If you’re planning on building your own home, there are many steps you’ll need to take before construction begins. You may feel a strong temptation to take on the whole project yourself, but that’s impossible. You first have to plan what needs to be done and gather your resources before jumping into such a huge project. The following are the 6 steps you must take before you begin working on building your dream home.
Plan Your Budget
The first thing you need to do is think about how much money you’re willing to invest in such a huge project. How much can you really afford? How much is your new home likely to cost?
Unless you have a huge supply of money, you’re likely going to have to take out a construction loan and mortgage. Knowing the estimated cost of your project allows you to modify your building plan as you go to meet your budget.
Choose Your Lot
The next most important task you need to complete is purchasing the lot where your new home will stand. To get an idea of how much a piece of land will cost, talk with a few realtors. There are exceptions to the rule, but typically you should expect that the land for your project will take up around 20 to 25 percent of the total cost. Before you even decide on a floor plan, you need to have your land. You and any professionals you hire will then need to investigate the condition of the land. You’ll look at factors such as building, drainage, zoning, and soil condition codes in the region.

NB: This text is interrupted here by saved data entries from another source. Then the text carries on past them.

crystal; symmetry; case; theory; remark; result; measured
chalcopyrite CuGaTe2; I-42d; temperature: 300; HSE06+D3; -; lattice thermal cond. κ_latt ∥ c (T = 300 K, HSE06, Boltzmann eq.) 14.55 W m⁻¹ K⁻¹; thermal conductivity = 8 W/(m K) (polycrystal, 295 K, laser flash with Dulong-Petit heat capacity)
Hf2Te; C2/m; -; r²SCAN+rVV10; -; "hyperbolic window width ΔE 0.00 eV; chroma C* 6; CIE 1976 lightness (L*) 72.7; color coordinate a* 0.00; color coordinate b* 6; smallest principal value of ħω_p 1.57 eV"; -
CaLaFeWO6; P1; -; r²SCAN+U; -; "modulus of rigidity (G) 56 GPa; Young's modulus of elasticity 151 GPa"; -
ScTi4N6; Cmcm; -; r²SCAN+DMFT at 600 K with no U on the anions, paramagnetic, from the conductivity under 0.5 eV; -; DMFT plasma energy from the partial conductivity sum rule with a cutoff of 0.5 eV 2.61 eV; -
stannite-type CuZn2InSe4; -; -; r²SCAN+rVV10 with independent particles and HSE06's gap, at long wavelengths; -; "zero-frequency birefringence at the independent-particle level 0.042; independent-particle refractive index in the long-wavelength limit 2.67"; -
Nb3SBr6Cl; Cm; -; r²SCAN+rVV10; -; "modulus of rigidity (G) 19 GPa; Young's modulus of elasticity 49 GPa"; -
ordered Hg0.5Zn0.5S; R3m; -; r²SCAN with the gap of HSE06, with independent particles; -; highest principal refractive index n_max (1550 nm) 2.65; -
Tl2Ag2GeTe4; P2/c; element: Te; r²SCAN+rVV10, harmonic; -; "lowest zone-center optical phonon frequency from r2SCAN (imaginary modes shown as negative) -39 cm⁻¹; r2SCAN maximum zone-center phonon frequency without the nonanalytic correction 206 cm⁻¹; lowest wavenumber of the cell-doubling phonons calculated with r2SCAN (negative if imaginary) -38 cm⁻¹; wavenumber of the largest imaginary mode at the r²SCAN level (written as negative, 0 if absent) -39 cm⁻¹; highest r2SCAN phonon frequency 212 cm⁻¹"; -
hexagonal InGaO3; -; -; TASK; -; calculated energy difference ΔE_g between the smallest direct and fundamental band gaps in TASK 0.22 eV; -
In6WO12; R-3; compare: mixture; PBEsol; -; "V_PBEsol 12.32 Å³ per atom; PBEsol formation energy -1.750 eV per atom"; volume = 12.19 Å³/atom (diffraction)
Al4SiC4; Pnma; temperature: 900, bands: hse06, carriers: holes, doping: 19; perturbation theory (r²SCAN); -; high-frequency dielectric constant used as input to AMSET 7.1; -
Ca3Ag6In5; Immm; -; anisotropic Eliashberg theory in PBEsol; -; anisotropic Eliashberg T_c 0.6 K; -
CaAl2Sb2O7; R-3; temperature: 900, bands: hse06, carriers: electrons, doping: 19; perturbation theory (r²SCAN); -; high-frequency dielectric constant used as input to AMSET 3.5; -
melilite-type Sr2ZnSi2O7 (102) surface; -; -; r²SCAN; -; surface energy γ 1.09 J m-2; -
Ta3WS8; Imm2; -; r²SCAN+rVV10, with independent particles; -; "film extinction coefficient at 365 nm 1.28; refractive index n of the film at 365 nm 3.30"; -
Ni5ZrO4(BO3)2; Pmc21; -; r²SCAN+U; -; "density 5.27 g/cm3; ΔE vs. competing phases 51 meV per atom"; -
Y5Pt2O12 (001) surface; C2/m; -; r²SCAN; -; surface energy γ 1.30 J m-2; -
InSbTe4; C2/m; (310) surface; r²SCAN+rVV10; -; surface energy γ 0.26 J m-2; -
MgNi4Pt; F-43m; -; r²SCAN; -; formation energy from the elements -0.14 eV per atom; -
Rb2Te5; C2/m; -; HSEsol; without LO-TO splitting; ω_max(Γ) 176 cm⁻¹; -
AgFe2Mo3O12; P-1; -; r²SCAN+U; -; "modulus of rigidity (G) 26 GPa; Young's modulus of elasticity 66 GPa"; -
Ca2YRuO6; Pc; -; r²SCAN; -; "maximum local magnetic moment 1.60 μ_B; net magnetization 0.00 T; energy advantage of parallel spin alignment over the best alternative arrangement -16 meV per magnetic atom"; -
MgTaB4; P6/mmm; -; PBEsol; -; incompressibility 207 GPa; -
Cu2HgSiSe3S; Cm; -; r²SCAN; -; ε(0) 15.5; -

Choose A Design Professional
You may have some idea of how you want your home to look when it’s finished. However, you’ll need the expertise of some professionals to draft a design that is both practical and close to what you envision.
Whether you’re considering commercial contractors, an interior designer, or an architect, you want someone who can see and achieve your vision. Considering a commercial contractor is a good idea if you’re planning on building the housing structure for other people. They’ll do the actual building and can also help with the design of the structure. Interior designers can help you pick out materials, colors, furniture, and décor. Architects can help you create detailed floor plans and are typically familiar with permits.
No matter the professional you’re interested in, always meet with them in person to ask questions and fully discern how their services will help you. Do the same with any construction contractors you hire.
Create A Plan
Once you’ve chosen who you want to design with, it’s time to start planning. Your plans should contain a rough outline of your floor plan and some simple sketches of the exterior of the home if you want any additions. It will take your designers some time to work out this sketch. It will take you another week or so to verify that everything is the way you want it and to make any adjustments. If your project is larger, you should expect this phase to last several months.
Do Your Shopping Early
While your plans are being finalized, you won’t just be sitting back and relaxing. You’ll want to use this time to determine whether you want to hire a designer to help you select your materials.
The sheer amount of design factors and options out there can make even those who love to shop go crazy. You need to choose literally everything, from doorknobs to countertops to light fixtures and windows. Doing this before construction will keep you ahead of the curve and is the best time to enlist the help of an interior designer.
Get Your Permits
Getting your permits varies depending on your project and its location. For some, the process could only take a day. For others, it could take months or possibly years. Get an idea of how long this process will be for you so that you can determine a projected start date for your project. Keep in mind that permits can cost anywhere from a few hundred dollars to a few thousand.
While you wait for your permits and make your material selections, your contractor should be finishing up pricing and writing up a contract for construction. From there, you’ll adjust your budget and planning to fit the construction and material costs. The more effort you put into preparation, the better the final result will be.